The B.C. cabinet has approved the request of three Vancouver Island Indigenous communities to defer old-growth logging on about 2,000 hectares of old-growth forest that has been a target of protests since last year.

Cabinet made the change at its June 9 meeting, Premier John Horgan told reporters Wednesday at the B.C. legislature.

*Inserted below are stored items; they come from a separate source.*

First-principles data

HISS predicts that rhombohedral MnAl<sub>2</sub>GeO<sub>6</sub> (space group R3) (remark: doubtful) has a hole mass (harmonic mean over directions) of 2.706 m_e.
MACE-MPA-0 (machine-learned potential) predicts that trigonal NiRhF<sub>6</sub> (space group P-31c) has an elastic constant C44 of 43.41 GPa, a Poisson's ratio (Hill average) of 0.171, a longitudinal speed of sound in a polycrystal of 4.325 km/s, a transverse speed of sound in a polycrystal of 2.724 km/s and an elastic Debye temperature of 387.2 K.
PBEsol gives hexagonal diamond Si (space group P63/mmc) (+2.25% shear strain between [0001] and [1-100]) an energy relative to the unstrained cell of 1.492 meV/atom and a shear stress of 1.058 GPa.
PET-MAD-S 1.6 (machine-learned potential) predicts that Sn7Ge5C2 (space group Cm) has a formation energy of 0.40 eV/atom.
PBEsol predicts that karelianite (vanadium sesquioxide) (at 3 GPa) has a magnetic moment of 0.43 μB/atom.
PBEsol gives In8Pb2AsP3 (space group Pm) a formation energy of -0.04 eV/atom.
HLE17 predicts that Mg2CdZnTe4 (space group Cm) (-1% uniaxial strain along [001]) has an electron effective mass of 0.19 m_e.
PBEsol gives monoclinic K<sub>3</sub>Ag<sub>2</sub>AuAs<sub>2</sub> (space group P2/c) an electron effective mass of 0.22 m_e.
HSE06 gives rhombohedral K<sub>2</sub>NaYCl<sub>6</sub> (space group R-3) (+3% biaxial strain in the (0001) plane, other dimensions held) a computed band gap of 6.55 eV.
In the lab, N2O (solid, Pa-3) at ambient pressure shows a density of 1.605 g/cm³ (78 K). HSE06+D3 predicts that orthorhombic N<sub>2</sub>O (nitrous oxide) (space group Pnma) (at 8 GPa) has a lattice constant a of 5.391 Å, a lattice constant b of 4.941 Å, a lattice constant c of 4.977 Å, a density of 2.205 g/cm³, a mean distance to the nearest neighbour of 1.142 Å and a shortest distance from O to its first shell of neighbours of 1.183 Å.
SevenNet-0+D3(BJ) (machine-learned potential) predicts that rhombohedral CdTl<sub>4</sub>P<sub>4</sub>Se (space group R3m) (+3.6% uniaxial strain along [1-100]) has an energy relative to the unstrained cell of 4.335 meV/atom and a uniaxial stress, positive in tension of 1.442 GPa.
SevenNet-0 (machine-learned potential) predicts that orthorhombic Fe<sub>2</sub>MnNi<sub>5</sub> (space group Pmmm) has a lowest optical phonon at the zone centre (negative if imaginary) of 113.5 cm⁻¹.
r²SCAN gives tetragonal VAl<sub>2</sub>Fe (space group I4/mmm) a density of states within about 0.4 eV of the Fermi level of 0.522 states/eV per atom, a spin polarisation near the Fermi level of 12.70 % and a largest spin moment on one atom of 2.260 μB.
HSE12s gives trigonal Mg<sub>6</sub>Ni<sub>2</sub>Ag (space group P-3m1) (on the lattice of Mg6Ir2Ag) a density of states within about 0.2 eV of the Fermi level of 0.351 states/eV per atom.
optB88-vdW gives cubic perovskite BaNbO3 (space group Pm-3m) a density of states within about 0.2 eV of the Fermi level of 0.258 states/eV per atom.
mBEEF predicts that tetragonal La<sub>2</sub>FeIr<sub>4</sub>Sn<sub>3</sub> (space group P-4m2) (on the lattice of La2FeIr4Ge3) has a density of states within about 0.2 eV of the Fermi level of 0.574 states/eV per atom, a spin polarisation near the Fermi level of -20.60 % and a largest spin moment on one atom of 2.749 μB.
r2SCAN+D3(BJ) predicts that hexagonal Te<sub>2</sub>Se (space group P6<sub>3</sub>mc) (-1.5% uniaxial strain along [0001]) has a hole mass (harmonic mean over directions) of 0.264 m_e, an energy relative to the unstrained cell of 0.634 meV/atom and a uniaxial stress, positive in tension of -0.432 GPa.
PET-OMat-S (machine-learned potential) predicts that monoclinic CoRuHf<sub>3</sub>Si<sub>4</sub> (space group Cm) (remark: without LO-TO splitting) has a highest zone-center phonon of 459 cm-1.
HSE06 gives orthorhombic B<sub>6</sub>NP<sub>5</sub> (space group Pmm2) (+1.5% biaxial strain in the (001) plane) a longest distance from B to its first shell of neighbours of 1.979 Å and a strain normal to the (001) plane of -0.671 %.
GW (G0W0@r2SCAN) predicts that Ti2N2S (space group Cmc21) (+2% uniaxial strain along [001], other dimensions held) has a computed smallest direct gap of 2.740 eV.
PBEsol gives TaMnNiRh (space group I-4m2) (+1.5% uniaxial strain along [001]) a lattice constant a of 3.713 Å, a lattice constant c of 7.664 Å, a density of 12.49 g/cm³, a mean distance to the nearest neighbour of 2.626 Å, a shortest distance from Rh to its first shell of neighbours of 2.626 Å and a longest distance from Rh to its first shell of neighbours of 2.668 Å.
In experiments on unstrained C7H6ClNO4S (P-1), the volume is 11.39 Å³/atom (298 K, diffraction). PET-OMat-S+D3(BJ) (machine-learned potential) gives triclinic C<sub>7</sub>H<sub>6</sub>ClNO<sub>4</sub>S (space group P-1) (-0.5% uniaxial strain along [001]) a volume of 10.8 Å³/atom.
r²SCAN gives monoclinic CuCo<sub>4</sub>Ni<sub>3</sub> (space group C2/m) a formation energy of 0.04 eV/atom.
HSE06 predicts that tetragonal Hf<sub>3</sub>Fe<sub>2</sub>Ni (space group I4/mmm) has a volume of 15.6 Å³/atom.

It includes a portion of the Central Walbran Valley as well as the Fairy Creek watershed where protesters continue to defy a court order to protect legal logging activities by Surrey-based Teal Jones Group.

Horgan said logging will not be halted in the region, where the affected Indigenous groups have second-growth harvesting, and he expects minimal effect on employment as a result of Wednesday’s decision.

The province released maps of the new deferral areas, which are added to the 200,000 hectares of old-growth deferral areas that were announced in September 2020. Horgan appealed to people continuing to block roads and interfere with logging to stand down and give the province time to take a new direction on logging with Indigenous title holders.

“These are monumental steps,” Horgan said. “This is not your grandparents’ forest industry. It will be your grandchildren’s forestry if we manage it correctly.”

RELATED: First Nations tell B.C. to pause Island old-growth logging

RELATED: Pacheedaht says outside activists not welcome at Fairy Creek

The southwest Island-based Huu-ay-aht, Ditidaht and Pacheedaht First Nations signed the Hišuk ma c̕awak Declaration on Friday, June 4, to take back power over their traditional territories. On Saturday, they formally told the provincial government to defer old-growth logging in those areas while the First Nations prepare their own plans for stewardship of their traditional territories.

“We have made a commitment to our people to manage the resources on our ḥahahuułi the way our ancestors did – guided by our sacred principles of ʔiisaak (utmost respect), ʔuuʔałuk (taking care of), and Hišuk ma c̕awak (everything is one),” explained Huu-ay-aht Tayii Ḥaw̓ił ƛiišin (Head Hereditary Chief Derek Peters), Ditidaht Chabut Satiixub (Hereditary Chief Paul Tate), and Pacheedaht’s Hereditary Chief Frank Queesto Jones.